A deceptively strong finish
Despite tariff concerns and persistent geopolitical tension, industrial manufacturing (IM) M&A in 2025 delivered a credible close: comparatively fewer deals, bigger checks, and deliberate portfolio moves. The fourth quarter capped a year defined by megadeals in logistics, grid-electrification plays, and defense-tech capabilities, even as financing and policy uncertainty kept some sponsors sidelined.1 Importantly, the LTM count of deals above $500 million expanded sharply, underscoring how not just value but the number of large-cap transactions accelerated to levels not seen in several years.
Q4’25 was a study in disciplined ambition. Total deal value of $156.0 billion was down 27.2 percent quarter-over-quarter (QoQ) but up meaningfully versus Q4’24, confirming the year’s pivot toward larger, more thesis-driven transactions. Total volume fell to 1,949 deals, as acquirers prioritized quality, scale, and cash-flow resilience over broad roll-ups. Strategic buyers dominated value, continuing the trend observed through Q3’25, when megadeals (most notably Union Pacific’s $85 billion merger with Norfolk Southern) reshaped the narrative around logistics and infrastructure platforms—even after adjusting for that outlier.2
Overall, Q4 wrapped up a decent year for dealmaking in IM—deal volume declined 3.4 percent year-over-year (YoY) to 8,528 deals from 8,831 in 2024, while deal value rose 90.0 percent YoY to $563.6 billion from $296.7 billion in 2024. Macro context remained complicated. Election-year tariff rhetoric and war-related supply chain risk injected volatility into diligence and valuation models, yet the steadier interest-rate backdrop cushioned financing costs enough to let well-capitalized buyers transact. Subsector dynamics diverged: diversified industrials and business services leaned into electrification, thermal management, and filtration scale-ups; aerospace and defense (A&D) turned to tech-integrated platforms, satellites, and high-power electronics; engineering, infrastructure, and construction (EIC) cooled after a datacenter-heavy Q3’25; transportation, logistics, and distribution (TLD) normalized post-rail megadeal peaks; and automotive activity concentrated in EV supply-chain control and software-defined services.

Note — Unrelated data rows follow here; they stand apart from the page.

Output of a DFT surrogate for possibly hypothetical materials (not simulated directly)

rhombohedral Au4 Mg2 Sc1 Zn1 (R-3m) by ML-r²SCAN -> reflectance (450 nm) 64.1 %
IrNb4Mn5 (P4/mmm) by ML-r²SCAN -> reflectance (450 nm) 57.4 %
tetragonal Al3 Ir4 Mg1 (P4/mmm) by ML-r²SCAN -> reflectance (450 nm) 44.3 %
HfGaSn2 (P4/mmm) by ML-r²SCAN+rVV10 -> reflectance (450 nm) 63.1 %
hexagonal Au3 Ga1 Ru3 (P63/m) by ML-r²SCAN -> reflectance (450 nm) 61.9 %
Er5Au4 (Pnna) by ML-r²SCAN -> reflectance (450 nm) 47.8 %
hexagonal Cu3 Ga3 Ir2 Rh1 (P-62m) by ML-r²SCAN -> reflectance (450 nm) 49.1 %
monoclinic Al1 Au7 Ru3 (C2/m) by ML-r²SCAN -> reflectance (450 nm) 57.9 %
tetragonal Ba7 Cu4 In4 Pd2 Zr4 (P4/mbm) by ML-r²SCAN -> reflectance (450 nm) 46.0 %
tetragonal Ir1 Nb4 Si1 Sn2 (I4/mcm) by ML-r²SCAN -> reflectance (450 nm) 50.3 %
hexagonal Cu2 La1 Mg3 Y3 (P-62m) by ML-r²SCAN -> reflectance (450 nm) 52.6 %
Ti5Al3 (I4/mcm) by ML-r²SCAN -> reflectance (450 nm) 50.1 %
Sr2ThGa9Ge12 (P1) by ML-r²SCAN -> reflectance (450 nm) 55.9 %
orthorhombic Au1 C2 W2 (Pnma) by ML-r²SCAN -> reflectance (450 nm) 47.2 %
monoclinic Ca1 Cu2 La1 Sb2 (Cm) by ML-r²SCAN -> reflectance (450 nm) 42.7 %
Hf3Nb14Fe9C7 (Pna21) by ML-r²SCAN -> reflectance (450 nm) 51.9 %
orthorhombic Au2 Dy3 Ga3 (Cmcm) by ML-r²SCAN -> reflectance (450 nm) 40.9 %
tetragonal ordered Al0.5In3.5Rh3 (I4/mmm) by ML-r²SCAN -> reflectance (450 nm) 43.1 %
Zr2V3W (I4/mcm) by ML-r²SCAN -> reflectance (450 nm) 58.2 %
Ca3Mn3Ge8Ir8 (Cmm2) by ML-r²SCAN -> reflectance (450 nm) 45.1 %
monoclinic Al1 Cu1 Sc4 (Cm) by ML-r²SCAN -> reflectance (450 nm) 48.8 %
orthorhombic Ba3 Y2 Zn1 (Cmmm) by ML-r²SCAN -> reflectance (450 nm) 51.3 %
hexagonal Bi2 Ge1 Pd1 Sr1 (P-6m2) by ML-r²SCAN -> reflectance (450 nm) 51.4 %
orthorhombic Hf1 P3 Pb1 Ta1 Y1 (Pnma) by ML-r²SCAN -> reflectance (450 nm) 44.4 %
Pt5Ga (C2/m) by ML-r²SCAN -> reflectance (450 nm) 60.7 %
orthorhombic Ir1 Pt1 Ru1 V1 (Pmmm) by ML-r²SCAN -> reflectance (450 nm) 70.9 %
orthorhombic Cu1 La1 Si2 (Cmcm) by ML-r²SCAN -> reflectance (450 nm) 50.5 %
ZrNbNi5Ag2 (Pmmm) by ML-r²SCAN -> reflectance (450 nm) 58.4 %
orthorhombic Fe2 Mg2 Sn3 (Cmcm) by ML-r²SCAN -> reflectance (450 nm) 56.6 %
orthorhombic Bi3 Fe1 La1 Mg2 (Imm2) by ML-r²SCAN -> reflectance (450 nm) 49.1 %
tetragonal Cu5 Hf1 Ta4 (P4/mmm) by ML-r²SCAN -> reflectance (450 nm) 46.9 %
hexagonal Au6 Ga1 Zn6 (P6/mmm) by ML-r²SCAN -> reflectance (450 nm) 72.9 %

As 2026 begins, we expect acquirers to concentrate on scale assets that support energy transition and digital operational visibility, while using carve‑outs in A&D and EIC to sharpen strategic focus. Buyers will likely preserve flexibility in tariff‑sensitive sectors through earn‑outs and other contingent mechanisms, even as they accelerate diligence around supply‑chain localization and AI‑enabled service models.